▶ Action item
The response must consist of the lines below from the one with "[r2SCAN+D3(BJ)] InVO4 in" through the one with "[PBEsol] LiRuF6 in", exactly as they appear and with both ends kept.

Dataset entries

§

DFT results

Within PBE, Rh3 Te4 (110) (space group C2/m, no. 12) (7.6 Å thick film) (remark: doubtful: it includes the strain energy of another functional's geometry) is found to have a surface energy σ of 0.54 J/m2.

The (111) surface of MoIr3 (space group Pm-3m) (4.4 Å film) was studied in PBEsol, where its E_vac − E_F equals 5.27 eV.

Within PBE, Co1 Fe1 (space group Cmmm, no. 65) is found to have a density of electronic states g(E) within roughly 0.2 eV on either side of the Fermi level of 0.811 states/eV per atom, an average electron speed at the Fermi level of 3.825 10⁵ m/s, a spin polarisation in the vicinity of the Fermi level of -63.37 % and a highest spin moment of any atom of 2.588 Bohr magnetons. In the lab, Fe0.5Co0.5 (alloy) shows an ordered moment of 2.9 μB (for Fe, neutron diffraction).

A (010) thin film of Mo1 Ti1 (approximately 12 Å thick, {110} in cubic notation) was studied in LDA, where its density of electronic states g(E) within roughly 0.2 eV on either side of the Fermi level equals 1.238 states/eV per atom.

Within PET-MAD-S 1.6 (machine-learned potential), Hg2 La1 Mg1 (space group Fm3̄m, no. 225) is found to have a V/N of 25.1 Å³/atom.

A sheet of As2Se3 (space group P21/c) (2 layers) was studied in PBE+D4, where its theoretical minimum direct energy gap equals 1.287 eV. In the lab, bulk As2Se3 (phase not stated) shows a smallest direct gap of 2.2 eV (single crystal, optical absorption and photoconduction).

Within MACE-MPA-0 (machine-learned potential), δ-tungsten mononitride (space group P6̄m2, no. 187) is found to have a V/N of 9.8 Å³/atom. Measurements on it find a volume of 10.23 Å³/atom (diffraction).

ordered Zn₀.₅Cd₀.₅O (110) (space group P4/mmm, no. 123) (9.0 Å thick film) was studied in LDA+U (remark: doubtful: it includes the strain energy of another functional's geometry), where its surface energy σ equals 0.62 J/m2.

Within PET-OMat-S (machine-learned potential), Ti4Ni4GeSi3 (space group Pm) is found to have a heat of formation of -0.78 eV atom⁻¹.

A sheet of WMoS4 (space group Cm) (1 layer) was studied in PBE0@PBE, where its theoretical minimum direct energy gap equals 3.025 eV. Experimentally, bulk WMoS4 (alloy, P63/mmc) has a smallest direct gap of 1.85 eV (photoluminescence).

Pb1 Se2 Sn1 (112̄0) (space group R3̄m, no. 166) (6.4 Å thick film) was studied in PBEsol, where its avg. NN distance r_NN equals 2.885 Å, its slab thickness between the outermost nuclei equals 4.077 Å and its min. internuclear distance equals 2.828 Å.

Within optB86b-vdW, a sheet of 1T-VTe2 (space group P-3m1) (5 layers) is found to have a net spin moment of 0.18 μ_B/atom.

Within PBEsol, Al6 Fe1 Mo1 (010) (space group C2/m, no. 12) (3.6 Å thick film) (remark: doubtful) is found to have a theoretical band gap E_g of 0.00 eV.

C1 N2 Zr3 (001) (space group I4/mmm, no. 139) (14.0 Å thick film) was studied in PET-OMat-S (machine-learned potential), where its surface energy σ equals 0.97 J/m2.

A neutral vacancy on the selenium sublattice in Pb3 S2 Se1 (space group P3̄m1, no. 164) (supercell size: 36 atoms, reference: pure elements) was studied in PBEsol, where its E_form equals 2.07 eV.

As3 Ga2 In3 P2 (space group R3m, no. 160) was studied in PET-OMat-S (machine-learned potential), where its bulk modulus equals 55 GPa.

Within MACE-MPA-0 (machine-learned potential), ordered GeTe₀.₂₅S₀.₇₅ (space group R3m, no. 160) is found to have a c44 of 5.73 GPa, a max. Γ phonon freq. (computed cell) of 268.5 cm⁻¹, a Poisson's ratio ν_H in the Hill approximation of 0.288, a polycrystalline longitudinal elastic wave velocity v_l of 2.545 km s⁻¹, a transverse sound velocity v_t of the polycrystalline aggregate of 1.389 km s⁻¹ and a Debye temperature Θ_D from the average sound velocity of 156.8 K.

Within HSE06@PBE, C2 Si1 Zr1 (112̄0) (space group P3m1, no. 156) (8.2 Å thick film) (remark: doubtful: the cells may differ in a second way, such as a distortion that only some of them made, so their differences needn't come from the stated change) is found to have an electron affinity of 2.79 eV.

Within PBEsol, Sc3AlN4 (space group Pm-3m) is found to have a density of 4.280 g/cm³, an avg. NN distance r_NN of 2.194 Å, a cell length a of 4.389 Å, an average nearest-neighbor distance around Sc (CN = 6) of 2.194 Å and an average nearest-neighbor distance around Al (CN = 6) of 2.194 Å.

Within r2SCAN, Cu1 Ni3 Sn2 (112̄0) (space group P6̄m2, no. 187) (6.5 Å thick film) (remark: doubtful: it includes the strain energy of another functional's geometry) is found to have a surface energy σ of 1.09 J/m2.

Within LDA, a sheet of SnSSe (space group Cm) (2 layers) is found to have a theoretical minimum direct energy gap of 0.750 eV.

Within r2SCAN, ordered Al₀.₇₅Ga₀.₂₅As (space group P4̄3m, no. 215) is found to have a theoretical band gap E_g of 1.53 eV. In experiments on Al0.75Ga0.25As (alloy, F-43m), the band gap is 2.0 eV (300 K, indirect, Schottky barrier photoresponse).

Within PBE+D3, neutral zinc on the mercury site in Hg1 Se1 Te2 Zn2 (space group P3m1, no. 156) (supercell size: 24 atoms, reference: pure elements) (remark: doubtful: it includes the strain energy of another functional's geometry) is found to have an E_form of -1.01 eV.

A neutral single vacancy (site 1 of 2) in 4H-copper (space group P6₃/mmc, no. 194) (supercell size: 36 atoms) was studied in PBEsol, where its average displacement of first-nearest-neighbor atoms away from the defect site equals -0.025 Å and its largest atomic shift in the host crystal equals 0.029 Å.

Within PBEsol, Al1 Cr3 Ga1 Mn1 (space group P4mm, no. 99) is found to have a theoretical band gap E_g of 0.00 eV.

Within PBEsol, a neutral vacancy on the copper sublattice (12-fold site) in Ag1 Al5 Cu4 (space group C2/m, no. 12) (supercell size: 30 atoms) is found to have a density of electronic states g(E) within roughly 0.4 eV on either side of the Fermi level of 0.221 states/eV per atom.

A two-dimensional (2D) nanosheet of 2H-WSSe (N = 2 layers) was studied in LDA, where its direction-averaged hole mass m_h (harmonic mean) equals 1.122 m0.

Within HSEsol, bismuth selenoiodide (010) (space group Pnma, no. 62) (4.2 Å thick film) is found to have an electron affinity of 3.86 eV. Measurements on BiSeI (Pnma) find an electron affinity of 4.1 eV (film, UPS ionisation energy minus the measured optical gap).

A two-dimensional (2D) nanosheet of Cl3 Ga4 N3 (space group Cm, no. 8) (layer count 1) was studied in PBE+D3(BJ), where its theoretical minimum direct energy gap equals 2.238 eV.

Within r2SCAN, Mg2 O3 Zn1 (001) (space group Immm, no. 71) (9.1 Å thick film) is found to have a surface energy σ of 2.33 J/m2.

FeSi-type osmium monosilicide (001) (9.5 Å thick film) was studied in r2SCAN (remark: doubtful: it includes the strain energy of another functional's geometry), where its surface energy σ equals 2.92 J/m2.

Ge3 Si1 Sn2 (112̄0) (space group P3m1, no. 156) (8.4-Å-thick slab passivated with hydrogen) was studied in PBEsol, where its electron affinity equals 3.63 eV.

Simulation summary

[PET-OMAD-S (machine-learned potential)] Hg2SeTe in P3m1, #156, +1.5% uniaxial strain parallel to [1-100]: frequency of the lowest Γ-point optical mode (negative values denote imaginary frequencies) = 13.54 cm-1
[LDA] PbAt2 in P63mc, +1.2% uniaxial strain along [11-20]: frequency of the lowest Γ-point optical mode (negative values denote imaginary frequencies) = 14.30 cm-1
[PBEsol] CdHfN2 in R-3m, #166, (0001) biaxial strain, ε = +0.8%: frequency of the lowest Γ-point optical mode (negative values denote imaginary frequencies) = 62.22 cm-1, one-third of the trace of the high-frequency dielectric tensor = 9.670, long-wavelength index of refraction (isotropic average) = 3.110, n_e − n_o = -0.255
[PET-OMat-S (machine-learned potential)] CaHfNb2B8 in Immm, #71: frequency of the lowest Γ-point optical mode (negative values denote imaginary frequencies) = 159.4 cm-1
[r²SCAN] MnCoZn4 in P4/mmm, #123, -3% [100] uniaxial strain, lateral dimensions fixed (remark: doubtful): frequency of the lowest Γ-point optical mode (negative values denote imaginary frequencies) = 96.17 cm-1
[PBEsol] Sc2ZnGeO6 in R3, #146: frequency of the lowest Γ-point optical mode (negative values denote imaginary frequencies) = 101.6 cm-1, one-third of the trace of the high-frequency dielectric tensor = 4.711, long-wavelength index of refraction (isotropic average) = 2.170, n_e − n_o = -0.050
[SevenNet-l3i5 (machine-learned potential)] La2Ni3Si in P-6m2, #187: frequency of the lowest Γ-point optical mode (negative values denote imaginary frequencies) = 63.56 cm-1
[r2SCAN+D3(BJ)] InVO4 in I4_1/a, #88, lattice fixed to that of ScVO4: frequency of the lowest Γ-point optical mode (negative values denote imaginary frequencies) = 144.7 cm-1, one-third of the trace of the high-frequency dielectric tensor = 5.368, long-wavelength index of refraction (isotropic average) = 2.317, n_e − n_o = -0.121
[vdW-DF3-opt1] KCdP in P6_3/mmc, #194: frequency of the lowest Γ-point optical mode (negative values denote imaginary frequencies) = 51.14 cm-1
[SevenNet-0 (machine-learned potential)] Mg2CoSn in P6_3/mmc, #194, +1% uniaxial strain parallel to [11-20]: frequency of the lowest Γ-point optical mode (negative values denote imaginary frequencies) = 77.51 cm-1
[PBEsol] Cd3Mg2SeTe4 in R3m, #160: frequency of the lowest Γ-point optical mode (negative values denote imaginary frequencies) = 19.80 cm-1
[rVV10] WRe2S2Se4 in Cm: frequency of the lowest Γ-point optical mode (negative values denote imaginary frequencies) = 74.04 cm-1
[PBEsol] Ta3Au in Pm-3n, #223, lattice fixed to that of Hf3Au: frequency of the lowest Γ-point optical mode (negative values denote imaginary frequencies) = 56.06 cm-1
[PBEsol] LiRuF6 in P312, #149, (11-20) biaxial strain, ε_∥ = +3%, ε_⊥ = 0: frequency of the lowest Γ-point optical mode (negative values denote imaginary frequencies) = 101.8 cm-1
[r²SCAN] Cd2Be2S3Se in Amm2: frequency of the lowest Γ-point optical mode (negative values denote imaginary frequencies) = 48.48 cm-1, one-third of the trace of the high-frequency dielectric tensor = 5.555, long-wavelength index of refraction (isotropic average) = 2.357
[PBEsol] Sr2CaCo3Si6 in C2/m, #12: frequency of the lowest Γ-point optical mode (negative values denote imaginary frequencies) = 85.08 cm-1
[PET-OMat-S+D3(BJ) (machine-learned potential)] Rb2PdH6 in Fm-3m, #225: frequency of the lowest Γ-point optical mode (negative values denote imaginary frequencies) = 77.42 cm-1
[PBEsol] MgZrRu4 in F-43m, +3% biaxial strain in the (001) plane: frequency of the lowest Γ-point optical mode (negative values denote imaginary frequencies) = 81.79 cm-1
[PET-OMAD-S+D3(BJ) (machine-learned potential)] In4GaAlAs6 in P3m1: frequency of the lowest Γ-point optical mode (negative values denote imaginary frequencies) = 27.90 cm-1, mean phonon thermal conductivity κ_ph at a temperature of 300 K = 9.893 W/m·K, κ_L perpendicular to c at 300 K = 10.85 W/m·K, c-axis phonon thermal conductivity κ_ph at T = 300 K = 7.986 W/m·K, orientation-averaged phonon thermal conductivity at 300 K for isotopically pure material = 9.918 W/m·K
[r²SCAN] RhCo5 in P4/mmm: frequency of the lowest Γ-point optical mode (negative values denote imaginary frequencies) = 106.1 cm-1
[rVV10] InGaSe2 in P3m1, #156, 0.5 GPa: frequency of the lowest Γ-point optical mode (negative values denote imaginary frequencies) = 21.08 cm-1
[PBEsol] LaPtSbO6 in P312, #149: frequency of the lowest Γ-point optical mode (negative values denote imaginary frequencies) = 118.7 cm-1, one-third of the trace of the high-frequency dielectric tensor = 4.965, long-wavelength index of refraction (isotropic average) = 2.228, n_e − n_o = -0.230
[r²SCAN] perovskite Ti3AlC, (001) biaxial strain, ε = +1.2%: frequency of the lowest Γ-point optical mode (negative values denote imaginary frequencies) = 214.1 cm-1
[MACE-MPA-0 (machine-learned potential)] delafossite AgInO2 in R-3m, #166, +2% uniaxial strain parallel to [11-20]: frequency of the lowest Γ-point optical mode (negative values denote imaginary frequencies) = 74.25 cm-1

Compound & Symmetry & System & Method & Remark & Result \\
\hline
F adlayer on δ-Ni2Si (100) with Ni termination, indexed with b < a < c & - & surface cell area 1.05 nm² & optB88-vdW//rev-vdW-DF2 & not checked against measurements; the surface itself rearranges; at best metastable in rev-vdW-DF2; may be far too high, as forms that rebuild the surface were set aside & E_form per adsorbate (mean, 13.4 nm⁻², F2(g) reference) -3.29 eV \\
HfZrO4 & #7 & Rh on the Hf site, ordered alloy, lowest-energy configuration for each charge state & r2SCAN & not checked against measurements & trap level E_t − E_v (0/−) 1.41 eV; d(E_T − E_V)/dp, 0/-1 level 10 meV/GPa; pressure derivative of the (0/-1) level depth below the conduction-band minimum 3 meV/GPa \\
substitutional F on the O site in amorphous In-Ga-O (In:Ga = 2:1) & - & site-averaged, E_F at the CBM, relative to ½F2 and ½O2 & HSE06 (relaxed in HSE06) & a learned potential made the glass; not checked against measurements; some of its traps are shallow in r2SCAN, and may ionise in a larger cell & E_f (q = -1) 1.18 eV \\
a-In–Ga–Zn–O with cation ratio In:Ga:Zn = 10:1:1 & - & O atom (bonded to 2 In and 1 Ga; to 3 In and 1 Ga without the defect; 3.32 Å from the defect) at an O vacancy (charge 0; the missing O was bonded to 2 In and 1 Ga; nearest metals In at 1.7 Å, In at 1.8 Å, Ga at 2.2 Å, In at 3.6 Å and Zn at 3.8 Å) & HSE06 on r2SCAN geometries & such values missed their lab check; a learned potential made the glass; it may ionize in a larger cell & ¹⁷O C_Q 2.04 MHz \\
monoclinic HfO2 & P21/c & Si on Hf's site, charge -2, no free-carrier scattering, 1e20 defects/cm³, averaged over directions & HSE06 (partly with r2SCAN force constants) + T-matrix and Boltzmann transport & the same calculation in r2SCAN missed its lab check on dopants that give free carriers; the host's anharmonic force constants fit less well than usual & κ_L (300 K, defect mass perturbation only) 12.2 W/mK \\
OH-terminated amorphous SiO2 (4.1 OH nm⁻²) & - & reaction O-H* + MoCp2H2 → O-MoH2(C5H5)* + CpH (MoCp2H2 = bis(cyclopentadienyl)dihydridomolybdenum), 1.45 nm² supercell & r2SCAN+rVV10 & this method missed its lab check on barriers; one patch of a glass that a learned potential made; the reference surface relaxed to a lower form; the slab has a lower form & saddle-point energy relative to the isolated reactants 0.04 eV \\
wurtzite AlN & #186 & native N interstitial, charge -2, spin 1/2, about Cs symmetry, nucleus: N with 4 Al at 1.88 to 1.91 Å, 5.12 Å from the atom with the most spin & DD-PBE0 on HSE06 geometries & this charge is never the stable one & a_iso(¹⁴N) 4.82 MHz; ¹⁴N anisotropic hyperfine constant b (A∥ = a + 2b) 0.91 MHz; C_Q(¹⁴N) -0.26 MHz; site spin magnetisation (Voronoi-cell integration) 0.018 electrons \\
NH2/NH-terminated β-Si3N4(0001) (6.0 NH2 nm⁻², 6.0 NH nm⁻²) & - & band of the twist of NH2 bonded to two Si (one mode per cell) at the reacting site after the step N-MoCl4* + NH3 → N-MoCl3(NH2)* + HCl (earlier: MoCl5 binds at N-H and loses Cl as HCl; one surface proton had also moved), cell area 1.5 nm² & PBEsol & not checked against measurements; the product may have lower forms & infrared intensity per cell for polarization perpendicular to the surface 2.0 km/mol \\
HfO2 with an interfacial layer of SiO2 on Si0.75Ge0.25(001) strained to match silicon & - & O atom (bonded to 2 Si at 1.61 to 1.69 Å with an angle of 157°; 1.7 Å from the defect's centre; 0.1 Å into the amorphous SiO2 from the Si0.75Ge0.25/SiO2 interface at the channel's lower face) at a Si dangling bond (backed by two Ge and one O) (charge -1; at the Si0.75Ge0.25/SiO2 interface at the channel's lower face) in a stack & r2SCAN ΔSCF on HSE06 geometries & atoms' shifts narrowly missed their lab check; one small model of the interface; the alloy is an ordered stand-in & O 1s CLS vs. the same atom with the defect absent -0.99 eV \\
MoBr4 & #12 & - & RPBE//rev-vdW-DF2 & not checked against measurements; open d shells are described poorly without a U & Gibbs free energy of formation at 200 °C from solid Mo and Br2 gas at 1 bar (harmonic approximation) -0.130 eV atom⁻¹; Gibbs free energy of formation at 300 °C from solid Mo and Br2 gas at 1 bar (harmonic approximation) -0.066 eV atom⁻¹; Gibbs free energy of formation at 400 °C from solid Mo and Br2 gas at 1 bar (harmonic approximation) -0.003 eV atom⁻¹ \\
NaCl-type GaN with 8.33% Zn and 4.17% Nb substitution on the cation sublattice & - & relaxed lattice parameters and positions (zero stress), one Ga42Zn4Nb2N48 SQS, no configurational averaging & r2SCAN & the same calculation in HSE06 missed its lab check & theoretical E_gap (counting any defect levels) 1.17 eV \\
O vacancy that has trapped two H in amorphous In–Ga–Zn oxide of composition In:Ga:Zn = 5:1:6 & - & mean value over the sites & HISS & a learned potential made the glass; not checked against measurements & lowest single-jump barrier, M–H → M′–H, charge 0 0.71 eV \\
isolated neutral V–As atom pair & - & most stable electronic state found within the spin-unrestricted approach & scalar-relativistic r2SCAN & - & ⟨S²⟩ at 0.6 Å 0.00; ⟨S²⟩ at 0.7 Å 0.00; ⟨S²⟩ at 0.8 Å 0.00; ⟨S²⟩ at 0.9 Å 0.00; ⟨S²⟩ at 1 Å 2.01; ⟨S²⟩ at 1.1 Å 6.02 \\
diamond cubic Si & - & vanadium at an interstitial site, charge state +2, 3 unpaired electrons, free-carrier scattering neglected, defect concentration 1 × 10²⁰ cm⁻³ & PBEsol (partly with r2SCAN force constants) + T-matrix and Boltzmann transport & the same calculation in r2SCAN missed its lab check on dopants that give free carriers; leaves out scattering by the defect's spin or reorientation & κ_ph at T = 200 K 129 W/mK; κ_ph at T = 400 K 63.8 W/mK; κ_ph at T = 600 K 42.9 W/mK \\
ZrCl4(PH3)(g) dissociating to ZrCl4(g) and PH3(g) & - & - & PBE0-D3(BJ)//ωB97X-D3(BJ) & not checked against measurements & bond dissociation energy at 0 K 0.45 eV \\
InGaZnO4 (amorphous) & - & one H2 molecule, most favorable site in one cell, center to nearest glass atom 2.5 Å before insertion, shortest contact after insertion 2.20 Å for H–O, no thermal motion & r2SCAN+rVV10 & a learned potential made the glass; for the intact gas, which may also react with the glass & highest harmonic normal-mode frequency of the gas species with the glass network fixed 4160 cm^-1; 2nd highest harmonic normal-mode frequency of the gas species with the glass network fixed 600 cm^-1; guest harm. vib. freq. (3rd highest, glass fixed) 460 cm^-1; 4th highest harmonic frequency of the guest (host atoms fixed) 410 cm^-1; 5th highest harmonic frequency of the guest (host atoms fixed) 370 cm^-1; 6th highest harmonic frequency of the guest (host atoms fixed) 230 cm^-1 \\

Simulation summary

r2SCAN with independent particles and HSE06's gap, at 589 nm predicts that Bi12RuO20 [R3] (gap: HSE06, wavelength: 589, thickness: 500) has a refractive index at 589 nm (for photon energies below the direct gap) of 2.52 and an optical birefringence at λ = 589 nm (provided ħω is below the direct bandgap) of 0.073.
r2SCAN with independent particles and HSE06's gap, at 589 nm predicts that TiZn₄Ge₂SiN₈ [P2] (gap: HSE06, wavelength: 589, thickness: 500) has a refractive index at 589 nm (for photon energies below the direct gap) of 2.40 and an optical birefringence at λ = 589 nm (provided ħω is below the direct bandgap) of 0.034.
r2SCAN+rVV10 with independent particles and HSE06's gap, at 589 nm predicts that CdOHCl [R3m] (gap: HSE06, wavelength: 589, thickness: 500) has a refractive index at 589 nm (for photon energies below the direct gap) of 1.86 and an optical birefringence at λ = 589 nm (provided ħω is below the direct bandgap) of 0.019.
r2SCAN with independent particles and HSE06's gap, at 589 nm gives Na4Ga3Ge3O12(OH) [R3c] (gap: HSE06, wavelength: 589, thickness: 500) a refractive index at 589 nm (for photon energies below the direct gap) of 1.58 and an optical birefringence at λ = 589 nm (provided ħω is below the direct bandgap) of 0.001.
r2SCAN+rVV10 with independent particles and HSE06's gap, at 589 nm predicts that In₂LiK₅NHS₅ [P1] (gap: HSE06, wavelength: 589, thickness: 500) has a refractive index at 589 nm (for photon energies below the direct gap) of 2.00 and an optical birefringence at λ = 589 nm (provided ħω is below the direct bandgap) of 0.056.
r2SCAN with independent particles and HSE06's gap, at 589 nm predicts that AlZn₂Cd₂LiS₆ [P1] (gap: HSE06, wavelength: 589, thickness: 500) has a refractive index at 589 nm (for photon energies below the direct gap) of 2.29 and an optical birefringence at λ = 589 nm (provided ħω is below the direct bandgap) of 0.028.
r2SCAN with independent particles and HSE06's gap, at 589 nm predicts that Cs2RbLuH6 [Fm-3m] (gap: HSE06, wavelength: 589, thickness: 500) has a refractive index at 589 nm (for photon energies below the direct gap) of 1.76 and an optical birefringence at λ = 589 nm (provided ħω is below the direct bandgap) of 0.000.
r2SCAN with independent particles and HSE06's gap, at 589 nm gives Sn₃HfO₈ [Pmmm] (gap: HSE06, wavelength: 589, thickness: 500) a refractive index at 589 nm (for photon energies below the direct gap) of 2.00 and an optical birefringence at λ = 589 nm (provided ħω is below the direct bandgap) of 0.088.
r2SCAN with independent particles and HSE06's gap, at 589 nm predicts that ordered In₁.₅Al₀.₅O₃ [R3̄] (gap: HSE06, wavelength: 589, thickness: 500) has a refractive index at 589 nm (for photon energies below the direct gap) of 1.97 and an optical birefringence at λ = 589 nm (provided ħω is below the direct bandgap) of 0.016.
r2SCAN+rVV10 with independent particles and HSE06's gap, at 589 nm gives Be₃ReO₃HN₂ [Pm] (gap: HSE06, wavelength: 589, thickness: 500) a refractive index at 589 nm (for photon energies below the direct gap) of 2.54 and an optical birefringence at λ = 589 nm (provided ħω is below the direct bandgap) of 0.457.
r2SCAN with independent particles and HSE06's gap, at 589 nm gives Sn₂GeO₆ [P4₂/mnm] (gap: HSE06, wavelength: 589, thickness: 500) a refractive index at 589 nm (for photon energies below the direct gap) of 1.97 and an optical birefringence at λ = 589 nm (provided ħω is below the direct bandgap) of 0.072.
r2SCAN+U with independent particles and HSE06's gap, at 589 nm gives Ti₁₁Ca₁₂H₂O₃₃ [P1] (gap: HSE06, wavelength: 589, thickness: 500) a refractive index at 589 nm (for photon energies below the direct gap) of 2.24 and an optical birefringence at λ = 589 nm (provided ħω is below the direct bandgap) of 0.024.
r2SCAN with independent particles and HSE06's gap, at 589 nm gives ordered MgSe₀.₅S₀.₅ [Pnma] (gap: HSE06, wavelength: 589, thickness: 500) a refractive index at 589 nm (for photon energies below the direct gap) of 2.11 and an optical birefringence at λ = 589 nm (provided ħω is below the direct bandgap) of 0.022.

§

▶ Answer space
[r2SCAN+D3(BJ)] InVO4 in I4_1/a, #88, lattice fixed to that of ScVO4: frequency of the lowest Γ-point optical mode (negative values denote imaginary frequencies) = 144.7 cm-1, one-third of the trace of the high-frequency dielectric tensor = 5.368, long-wavelength index of refraction (isotropic average) = 2.317, n_e − n_o = -0.121
[vdW-DF3-opt1] KCdP in P6_3/mmc, #194: frequency of the lowest Γ-point optical mode (negative values denote imaginary frequencies) = 51.14 cm-1
[SevenNet-0 (machine-learned potential)] Mg2CoSn in P6_3/mmc, #194, +1% uniaxial strain parallel to [11-20]: frequency of the lowest Γ-point optical mode (negative values denote imaginary frequencies) = 77.51 cm-1
[PBEsol] Cd3Mg2SeTe4 in R3m, #160: frequency of the lowest Γ-point optical mode (negative values denote imaginary frequencies) = 19.80 cm-1
[rVV10] WRe2S2Se4 in Cm: frequency of the lowest Γ-point optical mode (negative values denote imaginary frequencies) = 74.04 cm-1
[PBEsol] Ta3Au in Pm-3n, #223, lattice fixed to that of Hf3Au: frequency of the lowest Γ-point optical mode (negative values denote imaginary frequencies) = 56.06 cm-1
[PBEsol] LiRuF6 in P312, #149, (11-20) biaxial strain, ε_∥ = +3%, ε_⊥ = 0: frequency of the lowest Γ-point optical mode (negative values denote imaginary frequencies) = 101.8 cm-1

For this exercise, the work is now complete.